Task to complete. Below are entries; tally how many lines hold the string "moment" and answer with only that figure.

Data entries.
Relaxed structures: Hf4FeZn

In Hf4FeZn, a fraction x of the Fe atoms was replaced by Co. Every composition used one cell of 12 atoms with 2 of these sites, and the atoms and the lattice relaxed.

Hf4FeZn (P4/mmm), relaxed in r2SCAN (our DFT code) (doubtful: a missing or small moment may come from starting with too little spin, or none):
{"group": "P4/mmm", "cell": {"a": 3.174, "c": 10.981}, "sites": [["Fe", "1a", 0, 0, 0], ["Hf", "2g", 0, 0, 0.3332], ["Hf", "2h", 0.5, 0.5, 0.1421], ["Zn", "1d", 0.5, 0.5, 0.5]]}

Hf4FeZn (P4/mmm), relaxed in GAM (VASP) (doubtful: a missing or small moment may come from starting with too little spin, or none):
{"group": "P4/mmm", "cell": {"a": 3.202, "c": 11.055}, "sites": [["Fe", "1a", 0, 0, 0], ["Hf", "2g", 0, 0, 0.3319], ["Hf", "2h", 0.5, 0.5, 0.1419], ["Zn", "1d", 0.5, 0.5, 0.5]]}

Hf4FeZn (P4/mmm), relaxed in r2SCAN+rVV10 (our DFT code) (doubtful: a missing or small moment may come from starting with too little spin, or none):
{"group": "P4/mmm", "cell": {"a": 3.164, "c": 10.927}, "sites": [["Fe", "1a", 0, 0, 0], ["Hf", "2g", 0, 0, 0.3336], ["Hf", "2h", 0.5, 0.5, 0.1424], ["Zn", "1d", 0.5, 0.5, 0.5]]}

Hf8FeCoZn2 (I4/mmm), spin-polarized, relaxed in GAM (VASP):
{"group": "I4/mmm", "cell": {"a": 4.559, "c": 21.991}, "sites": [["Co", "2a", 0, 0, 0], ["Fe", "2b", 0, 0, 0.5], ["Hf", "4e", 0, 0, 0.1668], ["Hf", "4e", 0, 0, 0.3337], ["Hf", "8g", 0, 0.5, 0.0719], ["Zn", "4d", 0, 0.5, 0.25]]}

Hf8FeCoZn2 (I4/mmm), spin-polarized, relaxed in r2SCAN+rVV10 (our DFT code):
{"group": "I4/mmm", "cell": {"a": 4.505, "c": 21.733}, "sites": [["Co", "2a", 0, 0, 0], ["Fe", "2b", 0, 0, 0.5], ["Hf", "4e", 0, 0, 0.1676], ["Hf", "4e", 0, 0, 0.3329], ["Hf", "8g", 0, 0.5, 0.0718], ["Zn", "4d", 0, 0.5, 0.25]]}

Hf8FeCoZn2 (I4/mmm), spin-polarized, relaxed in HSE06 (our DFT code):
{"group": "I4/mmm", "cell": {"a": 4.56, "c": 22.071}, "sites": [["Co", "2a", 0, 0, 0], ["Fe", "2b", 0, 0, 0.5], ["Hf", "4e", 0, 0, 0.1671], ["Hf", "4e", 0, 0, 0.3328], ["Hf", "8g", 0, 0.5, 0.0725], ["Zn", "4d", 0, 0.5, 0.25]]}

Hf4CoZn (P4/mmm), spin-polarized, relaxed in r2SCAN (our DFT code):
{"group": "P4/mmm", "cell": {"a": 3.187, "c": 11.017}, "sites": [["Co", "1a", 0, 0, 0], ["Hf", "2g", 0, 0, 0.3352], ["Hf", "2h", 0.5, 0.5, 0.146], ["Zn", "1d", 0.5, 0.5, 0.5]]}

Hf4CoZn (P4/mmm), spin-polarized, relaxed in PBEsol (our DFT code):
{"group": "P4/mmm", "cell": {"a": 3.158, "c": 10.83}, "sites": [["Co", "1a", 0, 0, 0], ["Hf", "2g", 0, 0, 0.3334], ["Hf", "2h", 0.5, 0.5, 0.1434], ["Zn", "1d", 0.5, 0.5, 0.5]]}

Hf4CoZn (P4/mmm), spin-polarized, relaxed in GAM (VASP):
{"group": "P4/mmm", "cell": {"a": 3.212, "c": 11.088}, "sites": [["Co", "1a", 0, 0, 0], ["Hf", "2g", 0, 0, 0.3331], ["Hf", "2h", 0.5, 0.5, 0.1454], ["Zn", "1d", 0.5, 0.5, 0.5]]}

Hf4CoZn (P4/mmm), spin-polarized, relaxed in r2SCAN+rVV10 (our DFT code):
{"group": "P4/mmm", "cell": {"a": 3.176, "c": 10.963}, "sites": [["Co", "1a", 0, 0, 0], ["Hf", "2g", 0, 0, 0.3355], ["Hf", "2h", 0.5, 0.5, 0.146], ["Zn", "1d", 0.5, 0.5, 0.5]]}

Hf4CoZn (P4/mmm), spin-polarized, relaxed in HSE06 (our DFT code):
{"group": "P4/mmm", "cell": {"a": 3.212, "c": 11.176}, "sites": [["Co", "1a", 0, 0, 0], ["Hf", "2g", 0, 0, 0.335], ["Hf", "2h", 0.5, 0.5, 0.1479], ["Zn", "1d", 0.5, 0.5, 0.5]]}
==
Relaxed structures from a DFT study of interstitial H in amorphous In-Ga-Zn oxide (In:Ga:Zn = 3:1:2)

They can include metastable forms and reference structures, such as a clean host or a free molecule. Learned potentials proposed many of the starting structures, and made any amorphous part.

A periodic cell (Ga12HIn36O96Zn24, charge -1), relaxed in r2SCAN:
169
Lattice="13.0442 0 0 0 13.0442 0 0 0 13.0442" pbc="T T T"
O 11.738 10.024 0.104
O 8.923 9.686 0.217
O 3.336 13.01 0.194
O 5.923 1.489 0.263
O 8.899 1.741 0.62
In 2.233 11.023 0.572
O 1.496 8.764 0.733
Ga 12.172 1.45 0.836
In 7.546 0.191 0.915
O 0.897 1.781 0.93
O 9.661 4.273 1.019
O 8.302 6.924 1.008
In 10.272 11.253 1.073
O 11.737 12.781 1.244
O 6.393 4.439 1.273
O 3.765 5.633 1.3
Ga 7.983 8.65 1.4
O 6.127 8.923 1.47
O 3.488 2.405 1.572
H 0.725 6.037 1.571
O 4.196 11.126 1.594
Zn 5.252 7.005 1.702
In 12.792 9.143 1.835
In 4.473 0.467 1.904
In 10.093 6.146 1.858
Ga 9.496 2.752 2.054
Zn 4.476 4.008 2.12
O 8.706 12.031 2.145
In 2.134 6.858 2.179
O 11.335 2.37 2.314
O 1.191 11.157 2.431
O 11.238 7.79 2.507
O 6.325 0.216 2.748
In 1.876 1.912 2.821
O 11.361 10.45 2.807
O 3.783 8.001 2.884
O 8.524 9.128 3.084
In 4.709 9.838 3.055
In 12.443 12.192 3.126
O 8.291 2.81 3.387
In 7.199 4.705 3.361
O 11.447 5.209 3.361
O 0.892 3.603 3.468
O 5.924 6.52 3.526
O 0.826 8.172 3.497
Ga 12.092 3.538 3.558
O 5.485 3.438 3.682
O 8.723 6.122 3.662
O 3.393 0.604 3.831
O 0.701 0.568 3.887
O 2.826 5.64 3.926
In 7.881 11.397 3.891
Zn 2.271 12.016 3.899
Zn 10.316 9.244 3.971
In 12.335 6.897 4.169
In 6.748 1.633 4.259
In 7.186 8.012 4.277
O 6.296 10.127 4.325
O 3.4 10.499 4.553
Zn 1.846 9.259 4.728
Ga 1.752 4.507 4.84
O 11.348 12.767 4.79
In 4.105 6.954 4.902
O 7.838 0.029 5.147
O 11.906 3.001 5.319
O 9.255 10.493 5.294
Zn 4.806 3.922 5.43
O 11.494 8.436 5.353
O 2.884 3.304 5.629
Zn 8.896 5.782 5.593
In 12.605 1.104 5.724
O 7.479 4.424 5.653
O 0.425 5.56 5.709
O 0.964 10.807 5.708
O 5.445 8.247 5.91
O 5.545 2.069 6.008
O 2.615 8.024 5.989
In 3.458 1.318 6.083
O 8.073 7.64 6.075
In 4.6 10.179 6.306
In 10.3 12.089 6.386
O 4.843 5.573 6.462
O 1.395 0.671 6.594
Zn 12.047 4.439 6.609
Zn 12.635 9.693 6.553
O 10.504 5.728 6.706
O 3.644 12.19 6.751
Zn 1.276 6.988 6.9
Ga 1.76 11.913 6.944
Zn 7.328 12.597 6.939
...
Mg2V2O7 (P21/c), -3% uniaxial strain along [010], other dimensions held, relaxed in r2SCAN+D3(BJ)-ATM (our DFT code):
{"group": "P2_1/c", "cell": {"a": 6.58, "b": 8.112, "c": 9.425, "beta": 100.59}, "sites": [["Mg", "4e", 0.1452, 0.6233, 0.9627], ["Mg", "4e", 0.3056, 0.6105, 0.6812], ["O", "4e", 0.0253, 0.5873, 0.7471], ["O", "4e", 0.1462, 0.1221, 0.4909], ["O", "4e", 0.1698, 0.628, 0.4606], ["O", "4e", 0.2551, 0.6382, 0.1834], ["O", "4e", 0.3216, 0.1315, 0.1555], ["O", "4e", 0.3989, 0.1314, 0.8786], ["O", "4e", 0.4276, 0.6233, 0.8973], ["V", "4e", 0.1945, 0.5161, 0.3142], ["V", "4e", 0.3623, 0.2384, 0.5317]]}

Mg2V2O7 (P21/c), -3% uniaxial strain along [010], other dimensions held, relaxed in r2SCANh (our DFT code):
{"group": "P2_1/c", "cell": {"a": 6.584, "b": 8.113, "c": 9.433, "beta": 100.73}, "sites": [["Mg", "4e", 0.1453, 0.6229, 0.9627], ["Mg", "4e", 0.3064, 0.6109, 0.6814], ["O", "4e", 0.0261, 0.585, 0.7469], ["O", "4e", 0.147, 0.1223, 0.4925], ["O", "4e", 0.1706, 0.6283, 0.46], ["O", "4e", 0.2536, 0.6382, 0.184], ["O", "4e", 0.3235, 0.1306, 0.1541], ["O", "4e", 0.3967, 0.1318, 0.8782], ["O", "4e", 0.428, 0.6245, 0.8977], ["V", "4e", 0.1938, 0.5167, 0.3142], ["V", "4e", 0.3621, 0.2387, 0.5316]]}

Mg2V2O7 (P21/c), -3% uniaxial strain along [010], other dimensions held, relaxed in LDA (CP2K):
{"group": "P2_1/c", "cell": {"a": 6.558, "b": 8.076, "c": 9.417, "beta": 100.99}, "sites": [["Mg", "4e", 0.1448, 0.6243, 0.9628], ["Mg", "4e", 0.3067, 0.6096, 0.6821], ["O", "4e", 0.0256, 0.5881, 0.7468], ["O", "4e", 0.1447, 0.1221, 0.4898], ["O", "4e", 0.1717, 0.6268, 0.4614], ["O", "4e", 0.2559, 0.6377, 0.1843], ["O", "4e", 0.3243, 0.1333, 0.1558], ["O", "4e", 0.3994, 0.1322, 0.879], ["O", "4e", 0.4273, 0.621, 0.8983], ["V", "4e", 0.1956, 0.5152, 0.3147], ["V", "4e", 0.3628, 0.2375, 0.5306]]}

Exercise solution. 3